The AI report "Dominican Republic: A Life in Transit - The Plight of
Haitian Migrants and Dominicans of Haitian Descent" was launched on
Wednesday, International Day for the Elimination of Racial Discrimination,
in Santo Domingo, where local human rights organisations regularly report
abuses against immigrants from neighbouring Haiti. (The two countries
share the island of Hispaniola).
AI called on the Dominican authorities to "refrain from any collective and
mass expulsions of Haitian migrant workers and ensure that measures are
taken to guarantee that the human rights of both documented and
undocumented migrant workers are respected in any expulsion process."

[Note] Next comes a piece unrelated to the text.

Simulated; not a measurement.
{"formula": "Sb3AsS6", "space_group": "Cmc2_1", "property": "piezoelectric response", "method": {"name": "r²SCAN+rVV10, from the Berry phases and stresses of strained cells, the Born charges and the vibrations at Γ, at 0 K, with the response to a field in r²SCAN", "program": "dft", "known_error": "In our tests of r²SCAN on three crystals like wurtzite, d₃₃ was 2 to 20% from the measured one, and a soft crystal's coefficients, or those whose electrons' and atoms' parts largely cancel, can be much further off."}, "notes": ["The values leave out spin–orbit coupling.", "The remaining notes are on the crystal's structure and ground state.", "The gap in r²SCAN+rVV10 is typically 20 to 30% too narrow, by our tests."], "caution": "Some of these results are doubtful; see the notes after them.", "structure": {"cell": {"a": 10.45, "b": 15.54, "c": 6.658}, "sites": [["Sb", "4a", 0, 0.1093, 0], ["Sb", "8b", 0.1907, 0.3799, 0.103], ["As", "4a", 0, 0.3273, 0.529], ["S", "4a", 0, 0.2544, 0.8337], ["S", "4a", 0, 0.4619, 0.2236], ["S", "8b", 0.1625, 0.2635, 0.3622], ["S", "8b", 0.17, 0.029, 0.8213]], "relaxed_in": "r²SCAN+rVV10", "starting_structure": "a calculated one from the Alexandria database"}, "values": {"largest_longitudinal_e_C_per_m2": null, "largest_longitudinal_d_pC_per_N": null, "largest_shear_d_pC_per_N": null, "size_of_hydrostatic_d_pC_per_N": null, "largest_longitudinal_g_mV_m_per_N": null, "largest_thickness_coupling_k2_percent": null, "largest_shear_thickness_coupling_k2_percent": null, "largest_clamped_film_e31f_C_per_m2": null, "largest_harvesting_figure_GPa": null, "e_C_per_m2": null, "d_pC_per_N": null}, "ground_state": {"method": "r²SCAN+rVV10", "program": "dft", "energy_above_hull_meV_per_atom": 102, "magnetic_order": "none"}, "notes_on_the_results": {"notes": ["No reliable coefficients were found. The lowest vibration at Γ has a frequency of 16i cm⁻¹, which is within its error of zero, so the calculation can't tell whether the crystal would distort. That vibration's kinetic energy is 49% S and 44% Sb.", "The remaining notes are on the crystal's structure and ground state.", "The crystal's relaxation moved far from the starting structure.", "Another structure of this formula, one from the Materials Project in space group Pmc2_1, whose strongest bonds, judged by their lengths, form chains, lies 82 meV per atom below the crystal."]}, "run_times": {"this_property": ["r²SCAN+rVV10 finite-difference Γ-point phonons with their ground state (20 atoms, 32 k-points): 6.4 min on 16 vCPUs (Intel Xeon).", "r²SCAN DFPT permittivity and Born charges with their ground state (20 atoms, 32 k-points, further k-points of its own for the field's response): 40 s on 16 vCPUs (Intel Xeon).", "Together these used 1.9 vCPU-hours."]}}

Unofficial figures indicate that there are more than 800,000 Haitians
living in the Dominican Republic, which has a population of 8.5 million.
And since the collapse of the Dominican sugar industry, many Haitians have
abandoned rural areas and settled in the cities.
Over time, they have found employment in other sectors of the economy,
such as construction, tourism, the free zones, and domestic service.
In the 1980s the Dominican state still owned 12 sugar mills, and hired
thousands of Haitian temporary labourers for the sugarcane harvest under
bilateral agreements with Haiti, which regulated the workers' wages during
their stay in the Dominican Republic and their repatriation to Haiti.
"Haitian workers were contracted in their own country and the Haitian
government received (a fee) for each Haitian worker delivered. In 1986,
when the last bilateral agreement was in force, the Haitian government
received a payment of two million dollars for 19,000 braceros (sugarcane
cutters)," the report described.
"The dire economic conditions that prevail in Haiti and the political
turmoil that has characterised the country have contributed to continued
emigration to the Dominican Republic," AI added.
Indiscriminate deportations are occurring for a number of reasons,
Chandrai Estévez of the Jesuit Service for Refugees and Migrants (SJRM)
told IPS. "In our history lessons, we were taught that Haitians invaded
our country, and that we have always had problems with them," she said.
"Amnesty International's report cannot be taken seriously," said
parliamentary Deputy Pelegrín Castillo, who belongs to a small party
allied to the government of President Leonel Fernández. "What is really
happening is that the Dominican Republic is opening its markets, and the
border with Haiti is practically fading," he said.
AI should look at Haitian reality from Haiti, "and see the political
instability there, which they want to blame on us, when great powers like
France and the United States are really responsible for it," he said.
Haiti, the poorest country in the Americas, is caught up in a complex
period of violence and instability that erupted shortly before the
overthrow of former President Jean-Bertrand Aristide by armed rebels in
February 2004. Aristide himself claimed to have been kidnapped and flown
out of the country by U.S. marines. French and U.S. troops immediately
took control of the capital.
In mid-2004 a multinational United Nations mission replaced these troops.
Although it remains in Haiti, it has not managed to restore peace.
AI recommended that the Dominican government "take measures to ensure that
arrests and deportations by immigration officials and military personnel
are conducted with due respect for human rights and the rule of law and
that all complaints of abuse are promptly, independently and impartially
investigated."
AI also urged the Dominican Republic to "stop summary deportations" and
ensure that individual cases are examined fairly, and to "ensure that all
prosecutions of undocumented migrants are conducted with full respect for
international human rights law."
The number of Haitians being repatriated is increasing. In 2003, 14,700
people were deported; in 2004, 15,464; and in 2005, 20,811, according to
the report on Haitian Migration and Human Rights by the Support Group for
Refugees and Repatriated Persons (GARR).